### REQUIRED ACTION
Scan the lines below for the string "perturbation" and copy every one that has it.

### DATA UNDER STUDY
First-principles data

La2NiN3 in Immm was studied in DFT (r2SCAN), where its shear modulus G equals 83 GPa and its Young's modulus (Y) equals 211 GPa.

Within HSE06+D3, Al2(CN2)3 in R-3c is found to have a cell volume per atom of 10.4 Å^3/atom.

Within perturbation theory (r²SCAN), Cu2CdSiSeS3 in Cm is found to have an ε_inf specified in the AMSET settings of 7.2.

Within r²SCANh, GaAs3O6 in Cmc21 is found to have a theoretical electronic band gap of 4.34 eV.

Zr3WN6 in Iba2 (wavelength: 430, thickness: 500, diameter: 20, bias: 1.2, gap: HSE06, bands: semilocal) was studied in HSE06, with r²SCAN's spin-orbit correction, where its theoretical band gap energy Eg of the photodiode material equals 2.39 eV.

Li5TaO5 in C2/m was studied in DFT (r2SCAN), where its κL along a at room temperature (BTE, r2SCAN) equals 3.78 W/(m K), its lattice thermal cond. κ_latt ∥ b (T = 300 K, r2SCAN, Boltzmann eq.) equals 7.82 W/(m K), its phonon thermal conductivity along the c axis at room temperature from r2SCAN Boltzmann transport calculations equals 3.77 W/(m K), its Λ50 at room temperature (phonon BTE, r2SCAN) equals 18.1 nm, its direction-averaged phonon thermal conductivity of the isotopically pure crystal at room temperature from the Boltzmann transport equation with r2SCAN equals 5.13 W/(m K) and its four-phonon contribution to the total scattering rate of heat-carrying phonons at room temperature (BTE, r2SCAN) equals 13.3 %.

Within HSE06 with spin-orbit coupling where it matters, averaged at 300 K, over all directions, CaMg2N2 in P-3m1 is found to have an avg. mh* at the HSE06 level of 1.00 m0.

Within hybrid DFT (HSE06), Sb3S4Cl in Cc is found to have a theoretical electronic band gap of 2.90 eV.

Cu2InAlSe4 in I-4 was studied in perturbation theory (r²SCAN), where its ε_inf specified in the AMSET settings equals 8.5.

Within Boltzmann equation in r²SCAN+rVV10, with Hg's mass set to 112.4, AgCuHgSiS4 in I-4 (temperature: 300, mass of: Hg, mass: 112.4) is found to have a coherence fraction κC/(κP + κC) at room temperature from r2SCAN BTE calculations with one element's mass modified of 19.16 %, a four-phonon contribution to the total scattering rate of heat-carrying phonons at room temperature with one element's mass modified (BTE, r2SCAN) of 29.3 %, a κ-weighted median phonon MFP at room temperature with mass substitution on one element (Boltzmann transport, r2SCAN meta-GGA) of 12.8 nm, a r2SCAN phonon thermal conductivity in the a direction at room temperature from Boltzmann transport theory with one element's mass artificially altered of 0.93 W/(m K), a r2SCAN lattice thermal conductivity κ_lat in the b direction at room temperature from the Boltzmann transport equation with one element's mass altered of 0.93 W/(m K) and a c-axis lattice thermal conductivity at room temperature from the Boltzmann transport equation in r2SCAN with the atomic mass of one element altered of 0.53 W/(m K).

Within Boltzmann equation in r²SCAN+U, La2MnTiO6 in P21/c (remark: without scattering by spins) is found to have a lattice thermal conductivity anisotropy κ_max/κ_min at room temperature (r2SCAN+U) of 1.37, a smallest eigenvalue of the κ_lat tensor (r2SCAN+U, T = 300 K) of 2.82 W/(m K) and a directionally averaged κL at room temperature (BTE, r2SCAN+U) of 3.44 W/(m K).

chalcopyrite MgSiAs2 in I-42d (temperature: 300) was studied in DFT (PBEsol), where its largest eigenvalue of the κl tensor at room temperature (Peierls–Boltzmann equation, DFT-PBEsol) equals 11.70 W/(m K), its average κL at room temperature without isotope scattering (PBEsol, phonon BTE) equals 11.52 W/(m K), its relative contribution of four-phonon processes to the scattering of heat-carrying modes at room temperature, from the Boltzmann transport equation with the PBEsol functional equals 13.0 %, its mean free path at which the normalised cumulative κph reaches 0.5 at room temperature in PBEsol BTE calculations equals 129.8 nm, its lattice thermal conductivity along the a axis at room temperature from the Boltzmann transport equation with the PBEsol functional equals 11.70 W/(m K) and its lattice thermal conductivity along the b axis at room temperature from the Boltzmann transport equation with PBEsol equals 11.70 W/(m K).

Within the Hubbard-I limit (on PBEsol, with multiplets scaled to measurement), NdMo6Se8 in R-3 is found to have a valency of the f-element ion within the Hubbard-I approximation of 3 and a Hubbard-I excitation energy for fⁿ → fⁿ⁺¹ + valence-band hole of 1.5 eV.

CO2 phase III was studied in the Bethe-Salpeter equation for an X-ray absorption spectrum (on r²SCAN's bands), where its σ_abs at the first O K-edge XAS peak (BSE) equals 6.18 Mb.

GaAl2P3 in P3m1 was studied in r²SCAN+rVV10, where its ρ equals 2.95 g cm⁻³, its energy above the lowest-energy combination of other phases equals 2 meV/atom and its cohesion energy equals 4.18 eV atom⁻¹.

Within r²SCAN+U, NaMn3(CO3)4 in P-1 is found to have a theoretical electronic band gap of 0.71 eV.

Within DFT (r2SCAN), Sc2SeS2 in C2/m is found to have a bulk modulus B of 60 GPa.

Within DFT (r2SCAN), TiWB2 in Amm2 is found to have an rms Fermi velocity of 5.44 10⁵ m/s, a Drude plasma frequency for E ∥ a of 4.02 eV, an unscreened plasma frequency along b of 3.15 eV and a c-axis plasma energy ħω_p of 3.99 eV.

LiSm2FeO6 in P21/c was studied in DFT (r2SCAN), where its formation energy equals -2.77 eV atom⁻¹.

Within DFT (r2SCAN), TbNiGe in Pnma is found to have a bulk modulus B of 111 GPa.

monoclinic Cu2SiS3 (temperature: 300) was studied in DFT (r2SCAN), where its highest principal lattice thermal conductivity (LTC) at room temperature from an r2SCAN phonon BTE calculation equals 5.06 W/(m K), its direction-averaged phonon thermal conductivity of the isotopically pure crystal at room temperature from the Boltzmann transport equation with r2SCAN equals 4.46 W/(m K), its four-phonon contribution to the total scattering rate of heat-carrying phonons at room temperature (BTE, r2SCAN) equals 12.6 %, its Λ50 at room temperature (phonon BTE, r2SCAN) equals 128.7 nm, its κL along a at room temperature (BTE, r2SCAN) equals 4.88 W/(m K) and its lattice thermal cond. κ_latt ∥ b (T = 300 K, r2SCAN, Boltzmann eq.) equals 4.14 W/(m K). Measurements on it find a thermal conductivity of 1.2 W/(m K) (low-temperature allotrope, polycrystal, 298 K).

Within r²SCAN, from the optical spectrum, BaNiO3 in Pm-3m is found to have a plasma frequency of the conduction electrons of 3.85 eV.

Within r²SCAN+rVV10, Fe5Co2 in R-3m is found to have a maximum local magnetic moment of 2.99 μ_B, a saturation magnetisation μ_0M_s of 2.53 T, an absolute DOS spin polarization at EF of 8 % and an energy by which FM order is favored over the best competing order of 199 meV per magnetic atom.

MoO2 in Pnma was studied in r²SCAN, harmonic, where its lowest optical phonon frequency ω_opt(Γ) in r2SCAN (< 0 if imaginary) equals 133 1/cm, its frequency of the top phonon branch at Γ at the r2SCAN level, ignoring LO-TO splitting equals 798 1/cm, its r2SCAN frequency of the softest cell-doubling mode (imaginary shown as negative) equals 77 1/cm, its most negative vibrational frequency with the r2SCAN meta-GGA (0 if all frequencies are real) equals 0 1/cm, its highest lattice vibrational frequency from the r2SCAN meta-GGA equals 804 1/cm and its avg. phonon freq. (DFT, r2SCAN) equals 421 1/cm. As measured, MoO2 (monoclinic, P21/c) has a highest zone-centre phonon of 740 cm⁻¹ (film, Raman spectroscopy).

Simulation summary

amorphous SiOC (9 at.% C, no H, modeled as Si₄₂C₁₀O₆₄), one Ar atom, lowest-energy site in one cell, centered 3.38 Å from the nearest atom of the pristine glass, shortest contact Ar–O 3.39 Å / rev-vdW-DF2 on r2SCAN+rVV10 geometries (remark: not checked against measurements; the glass is a bond-switching model) / E_sol (vs. free gas, < 0 if bound): -0.27 eV
Ta2N in P-31m, interstitial Ni / RPBE on r2SCAN geometries (remark: not checked against measurements) / dissolution energy of Ni, referenced to bulk Ni: 3.27 eV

Computed values

[ωB97X-D3(BJ)] gaseous V(OMe)⁺, quartet, cation of: methoxovanadium: zero-point energy EZP = 1.120 eV, lowest harmonic wavenumber ν̃_min = 62 cm^-1, maximum harmonic vibrational wavenumber = 3179 cm^-1
[ωB97X-D3(BJ)] gaseous SiFI⁻, doublet, anion of: fluoroiodosilylene: zero-point energy EZP = 0.071 eV
[ωB97X-D3(BJ)] gaseous CoH2F⁺, quartet, rearranged, cation of: fluorodihydridocobalt: zero-point energy EZP = 0.425 eV
[ωB97X-D3(BJ)] gaseous Co(O)H⁺, quartet, rearranged, cation of: hydridooxocobalt: zero-point energy EZP = 0.325 eV
[ωB97X-D3(BJ)] gaseous Rh(EtCp)(cod), name: (1,5-cyclooctadiene)(ethylcyclopentadienyl)rhodium: zero-point energy EZP = 8.899 eV
[ωB97X-D3(BJ)] gaseous TiF4(NMe3), name: tetrafluoro(trimethylamine)titanium: zero-point energy EZP = 3.657 eV
[ωB97X-D3(BJ)] gaseous MoO2Me⁻, triplet, anion of: methyldioxomolybdenum (remark: a ground state's spin is unsure): zero-point energy EZP = 1.077 eV, lowest harmonic wavenumber ν̃_min = 61 cm^-1, maximum harmonic vibrational wavenumber = 3083 cm^-1
[ωB97X-D3(BJ)] gaseous In(O2CH)2, name: bis(formato)indium: zero-point energy EZP = 1.284 eV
Computed values

* RbLaEuF6 (P-6): r2SCAN meta-GGA V/N 15.9 Å³ per atom
* ordered Na<sub>0.5</sub>Li<sub>0.5</sub>Cl (P-4m2): r2SCAN0 total magnetic moment per atom 0.00 μB/atom
* Rh<sub>2</sub>MnSi (Pnma): r2SCAN meta-GGA enthalpy of formation -0.67 eV per atom
* HfGe2O6 (P-31m): DFT (PBE) enthalpy of formation -2.20 eV per atom
* TiSiO<sub>4</sub> (I4<sub>1</sub>md): HSE06 hybrid DFT calculated energy gap 3.43 eV
* Tl<sub>2</sub>Y<sub>2</sub>SnS<sub>5</sub> (R3m): r2SCAN with spin-orbit coupling r²SCAN band gap including spin–orbit coupling 0.41 eV
* Rb<sub>2</sub>CrBr<sub>4</sub> (I4/mmm): r2SCAN+U V/N 38.5 Å³ per atom
* LiFeO<sub>2</sub> (P2<sub>1</sub>): r2SCAN+U largest local moment 3.72 μB, magnetisation μ<sub>0M</sub> 0.00 T, energy gain of the FM state over the most stable alternative spin configuration -261.6 meV per magnetic atom; vs experimental value: LiFeO2 (tetragonal, I41/amd): ordered moment = 4.5 μB (for Fe, 77 K)
* K<sub>2</sub>CuNbSe<sub>4</sub> (Fddd): DFT (PBE) ρ<sub>calc</sub> 3.75 g/cm3, energy above the lowest-energy combination of other phases 8 meV per atom, E<sub>coh</sub> 3.79 eV per atom
* rutile FeF2 (P42/mnm): r2SCAN+U enthalpy of formation -2.54 eV per atom; vs experimental value: formation enthalpy = -711.3 kJ/mol (298 K)
* PrInTe2 (R-3m): DFT (PBE) V/N 36.6 Å³ per atom
* Hf5NiOs4 (Cmcm): r2SCAN meta-GGA ρ<sub>calc</sub> 16.76 g/cm3, energy above the lowest-energy combination of other phases 30 meV per atom, E<sub>coh</sub> 7.58 eV per atom, total density of states (TDOS) at E<sub>F</sub> 0.20 per eV per atom
* Ba2SnTeO6 (R-3): r2SCANh calculated minimum direct energy gap 2.63 eV, ρ<sub>calc</sub> 6.86 g/cm3, energy above the lowest-energy combination of other phases 151 meV per atom
* KCu<sub>2</sub>I<sub>3</sub> (Cmcm): HSE06 hybrid DFT calculated energy gap 3.65 eV
* YbBi<sub>2</sub>O<sub>4</sub>Cl (P4/mmm): r2SCAN meta-GGA total magnetic moment per atom 0.00 μB/atom; vs experimental value: saturation moment per atom = 0.225 μB (tetragonal P4/mmm, powder, in a saturating field, 0.4 K, isothermal magnetization up to 70 kOe)
* In<sub>3</sub>BrCl<sub>2</sub> (Cmcm): r2SCAN+rVV10 V/N 29.1 Å³ per atom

Calculated properties

LiTiRhPb in No. 216, pressure: 10 GPa; r2SCAN; unit cell dimension a: 6.215 angstrom; theoretical density: 10.09 g cm⁻³; ⟨dNN⟩: 2.691 angstrom; distance from lithium to the closest atom in its first coordination shell: 2.691 angstrom; maximum distance from Li to its first-shell neighbors: 2.691 angstrom; volume change: -6.502 %
V3W5 in P4/mmm; SCAN+rVV10; calculated Eg: 0.00 eV
SrMgGaAl2 in Imm2; SevenNet-l3i5 (machine-learned potential); lowest zone-center optical phonon frequency (negative if imaginary): 82.32 cm⁻¹
CsRbHOCl in No. 1; r2SCAN+D3(BJ) (remark: doubtful); directional harmonic mean hole mass ⟨1/mh*⟩⁻¹: 2.114 m₀
Hf2CuAs4 in No. 115; r2SCAN; E_f: -0.68 eV per atom
Ni5BiTe2 in No. 139; r2SCAN+rVV10; theoretical density: 8.992 g cm⁻³; ⟨dNN⟩: 2.518 angstrom; unit cell dimension a: 3.834 angstrom; c lattice constant: 19.03 angstrom; mean Bi-site bond distance (CN = 12): 2.664 angstrom
Sr2SnPbSi in No. 6, (010) biaxial strain, ε = -2.4%; r2SCAN; unit cell dimension a: 4.074 angstrom; lattice parameter b: 4.806 angstrom; c lattice constant: 7.956 angstrom; theoretical density: 5.832 g cm⁻³; ⟨dNN⟩: 2.934 angstrom; distance from lead to the closest atom in its first coordination shell: 2.659 angstrom
Cd2HgSeTe2 in Cm, +3.38% shear strain between [001] and [010]; HSE06 (remark: without LO-TO splitting); highest optical phonon frequency at Γ: 172 cm⁻¹
Li2TlAlSe4 in No. 82, (001) biaxial strain, ε = -2%; r2SCAN; unit cell dimension a: 5.828 angstrom; c lattice constant: 11.68 angstrom; theoretical density: 4.697 g cm⁻³; ⟨dNN⟩: 2.461 angstrom; distance from lithium to the closest atom in its first coordination shell: 2.516 angstrom; maximum distance from Li to its first-shell neighbors: 2.540 angstrom
WMo3Se4Te4 in No. 156; rVV10; lowest zone-center optical phonon frequency (negative if imaginary): 15.06 cm⁻¹
NiO2F in No. 20; RPA@r2SCAN; E_f: -0.71 eV per atom
Zr2CoRh in P4/mmm; HSE06; magnetization M: 0.40 μB per atom
IrNiCuAl3 in No. 99; AM05; atomic volume: 12.6 Å³/atom
CdYAuGa in No. 216; WC; E_f: -0.59 eV per atom
HfMo5Ge2 in No. 115; PBEsol; electrical resistivity at 300 K: 27.5 μΩ·cm
Na2AcLuTe4 in No. 10; r2SCAN+SOC; atomic volume: 34.0 Å³/atom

According to PBEsol+DMFT, orthorhombic NbTa2B4 in Immm has a largest lasting moment of a d shell in the paramagnet of 0.070 μB, a largest instantaneous moment of a d shell of 1.669 μB and a mass enhancement of the quasiparticles of 1.022.

At the PBEsol+DMFT level, CrFe4Ni in F-43m shows a largest lasting moment of a d shell in the paramagnet of 3.751 μB and a largest instantaneous moment of a d shell of 3.967 μB.

At the PBEsol+DMFT level, orthorhombic Mo2Nb in Fmmm shows a largest lasting moment of a d shell in the paramagnet of 0.033 μB, a largest instantaneous moment of a d shell of 1.755 μB and a mass enhancement of the quasiparticles of 1.095.

According to PBEsol+DMFT, TiTa2W3N6 in P3m1 has a largest lasting moment of a d shell in the paramagnet of 0.113 μB, a largest instantaneous moment of a d shell of 1.424 μB and a mass enhancement of the quasiparticles of 1.042.

At the PBEsol+DMFT level, tetragonal SnZnTi2 in P4/mmm shows a largest lasting moment of a d shell in the paramagnet of 0.337 μB, a largest instantaneous moment of a d shell of 1.702 μB and a mass enhancement of the quasiparticles of 1.355.

According to PBEsol+DMFT, Co3AgC in Pm-3m has a largest lasting moment of a d shell in the paramagnet of 0.691 μB, a largest instantaneous moment of a d shell of 1.540 μB and a mass enhancement of the quasiparticles of 2.775.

### REPLY TO THE EXERCISE
Within perturbation theory (r²SCAN), Cu2CdSiSeS3 in Cm is found to have an ε_inf specified in the AMSET settings of 7.2.
Cu2InAlSe4 in I-4 was studied in perturbation theory (r²SCAN), where its ε_inf specified in the AMSET settings equals 8.5.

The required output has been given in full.